**REQUIRED ACTION**
According to the text on Berkeley and the changing use of a word, in which issue was the letter from a fellow about 50 miles east of Berkeley published? Please give the month and year.

**SELECTED EXCERPT**
*** Begin section ***

John Kenneth Galbraith said a couple decades ago that “Berkeley more than Paris, more than either Cambridge [Cambridge, Mass., or Cambridge, England]…has now and for decades been known as the place where things begin.” We published a letter back in our June 1999 issue from a fellow about 50 miles east of Berkeley, saying, “At one time ‘gay’ meant happy, more recently it meant homosexual, and now it has a new meaning. Teens use it to mean lame. Instead of saying, ‘That’s so lame,’ they say, ‘That’s so gay.'”

Your Editor consulted two of his children who were then in their teenage and near-teenage years here in Berkeley, who confirmed that yes indeed “gay” means lame — and that was noted in an Editor’s Note in the same issue.

In that Editor’s Note we also said: “It’s curious that young people — even nowadays — realize instinctively that there’s something wrong with homosexuality…. Phony language [“gay”] is reprehensible, but language has a way of exacting its own revenge. Those who subvert the language by inventing cuddly euphemisms for nasty facts shouldn’t be surprised to hear their approved euphemisms being subverted in turn — in this case, it seems, by teenagers engaging in a little linguistic outlawry. Borrowing some triumphalist terms from homosexual discourse, we might say that these teens are ‘queering’ propagandistic rhetoric — that they have ‘outed’ a mendacious euphemism.”

*** End section ***

**SUPPLIED MATERIAL**
*** Begin section ***

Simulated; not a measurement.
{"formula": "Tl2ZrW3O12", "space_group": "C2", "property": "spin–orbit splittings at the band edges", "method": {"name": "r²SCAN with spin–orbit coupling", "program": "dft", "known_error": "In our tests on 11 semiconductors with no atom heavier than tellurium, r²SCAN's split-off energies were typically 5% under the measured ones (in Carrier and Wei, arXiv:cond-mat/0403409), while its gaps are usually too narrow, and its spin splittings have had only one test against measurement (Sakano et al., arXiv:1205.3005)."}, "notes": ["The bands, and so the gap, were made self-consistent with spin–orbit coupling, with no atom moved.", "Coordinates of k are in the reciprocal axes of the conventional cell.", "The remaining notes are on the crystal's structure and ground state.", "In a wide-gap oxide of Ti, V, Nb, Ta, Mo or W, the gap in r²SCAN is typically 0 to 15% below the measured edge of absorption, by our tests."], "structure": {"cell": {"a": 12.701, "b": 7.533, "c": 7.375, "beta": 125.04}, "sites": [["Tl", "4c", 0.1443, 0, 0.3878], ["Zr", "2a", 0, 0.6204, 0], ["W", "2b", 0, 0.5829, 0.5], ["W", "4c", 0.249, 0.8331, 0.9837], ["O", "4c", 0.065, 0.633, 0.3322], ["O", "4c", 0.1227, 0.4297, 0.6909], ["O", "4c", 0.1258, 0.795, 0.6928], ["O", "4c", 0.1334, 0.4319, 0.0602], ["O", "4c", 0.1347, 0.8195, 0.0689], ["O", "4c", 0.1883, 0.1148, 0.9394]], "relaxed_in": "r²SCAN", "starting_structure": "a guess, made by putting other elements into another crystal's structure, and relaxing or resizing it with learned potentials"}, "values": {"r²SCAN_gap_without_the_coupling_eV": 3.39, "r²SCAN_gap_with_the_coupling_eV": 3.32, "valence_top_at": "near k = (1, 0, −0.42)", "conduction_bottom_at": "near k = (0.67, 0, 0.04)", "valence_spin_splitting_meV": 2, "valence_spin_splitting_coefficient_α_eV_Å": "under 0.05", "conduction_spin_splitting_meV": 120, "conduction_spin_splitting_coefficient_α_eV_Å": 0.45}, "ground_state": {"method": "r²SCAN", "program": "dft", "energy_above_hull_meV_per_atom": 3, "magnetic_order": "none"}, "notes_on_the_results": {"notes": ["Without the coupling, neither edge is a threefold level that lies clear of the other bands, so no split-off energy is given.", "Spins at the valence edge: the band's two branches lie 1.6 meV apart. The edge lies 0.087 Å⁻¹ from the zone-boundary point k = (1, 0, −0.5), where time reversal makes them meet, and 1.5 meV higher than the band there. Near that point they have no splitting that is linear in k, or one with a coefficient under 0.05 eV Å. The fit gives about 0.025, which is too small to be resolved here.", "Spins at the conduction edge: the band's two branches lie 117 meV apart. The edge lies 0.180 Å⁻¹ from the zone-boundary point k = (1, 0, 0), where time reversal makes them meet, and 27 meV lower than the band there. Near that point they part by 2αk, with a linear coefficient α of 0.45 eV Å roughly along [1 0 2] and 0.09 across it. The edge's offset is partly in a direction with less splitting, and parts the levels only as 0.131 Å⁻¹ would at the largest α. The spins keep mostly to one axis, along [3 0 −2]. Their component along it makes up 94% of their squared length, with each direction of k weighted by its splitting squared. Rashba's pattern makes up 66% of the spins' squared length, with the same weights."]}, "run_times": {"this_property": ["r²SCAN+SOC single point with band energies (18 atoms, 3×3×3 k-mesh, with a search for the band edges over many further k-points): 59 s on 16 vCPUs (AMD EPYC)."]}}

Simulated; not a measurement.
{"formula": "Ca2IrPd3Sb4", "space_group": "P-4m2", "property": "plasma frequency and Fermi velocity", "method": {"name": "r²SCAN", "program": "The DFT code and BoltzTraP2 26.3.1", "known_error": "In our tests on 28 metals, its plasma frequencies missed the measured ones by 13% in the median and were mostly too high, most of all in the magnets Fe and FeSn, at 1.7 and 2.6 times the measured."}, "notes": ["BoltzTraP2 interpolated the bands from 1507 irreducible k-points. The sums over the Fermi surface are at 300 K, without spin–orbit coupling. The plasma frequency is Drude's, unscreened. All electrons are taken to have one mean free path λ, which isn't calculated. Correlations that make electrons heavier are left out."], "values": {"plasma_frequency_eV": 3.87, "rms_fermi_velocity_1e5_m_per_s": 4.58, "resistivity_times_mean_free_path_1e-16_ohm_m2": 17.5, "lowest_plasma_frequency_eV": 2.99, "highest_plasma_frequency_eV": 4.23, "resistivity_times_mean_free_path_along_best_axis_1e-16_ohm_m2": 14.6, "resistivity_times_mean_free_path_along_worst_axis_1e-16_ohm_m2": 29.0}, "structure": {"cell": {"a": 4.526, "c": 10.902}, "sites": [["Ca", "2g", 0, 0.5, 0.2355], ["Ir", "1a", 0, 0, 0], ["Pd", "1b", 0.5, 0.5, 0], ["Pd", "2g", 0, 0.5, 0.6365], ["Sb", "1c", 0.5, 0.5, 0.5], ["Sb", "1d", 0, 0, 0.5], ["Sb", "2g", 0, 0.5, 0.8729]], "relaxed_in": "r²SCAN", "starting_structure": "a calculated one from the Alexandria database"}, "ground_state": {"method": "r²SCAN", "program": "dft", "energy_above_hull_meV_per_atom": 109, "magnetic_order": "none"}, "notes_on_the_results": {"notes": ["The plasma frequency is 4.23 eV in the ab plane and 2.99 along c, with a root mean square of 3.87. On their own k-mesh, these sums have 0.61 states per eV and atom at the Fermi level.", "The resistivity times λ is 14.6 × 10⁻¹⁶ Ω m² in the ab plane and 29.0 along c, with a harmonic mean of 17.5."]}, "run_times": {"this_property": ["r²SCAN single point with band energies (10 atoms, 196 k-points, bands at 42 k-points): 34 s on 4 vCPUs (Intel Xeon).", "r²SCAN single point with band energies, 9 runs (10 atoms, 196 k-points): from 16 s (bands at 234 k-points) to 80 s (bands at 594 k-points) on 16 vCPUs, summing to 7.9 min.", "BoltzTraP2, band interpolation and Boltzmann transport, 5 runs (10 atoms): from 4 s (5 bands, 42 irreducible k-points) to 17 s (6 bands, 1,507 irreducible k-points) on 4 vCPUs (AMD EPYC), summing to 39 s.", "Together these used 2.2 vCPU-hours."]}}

*** End section ***

**OUTPUT FOR THIS TASK**
June 1999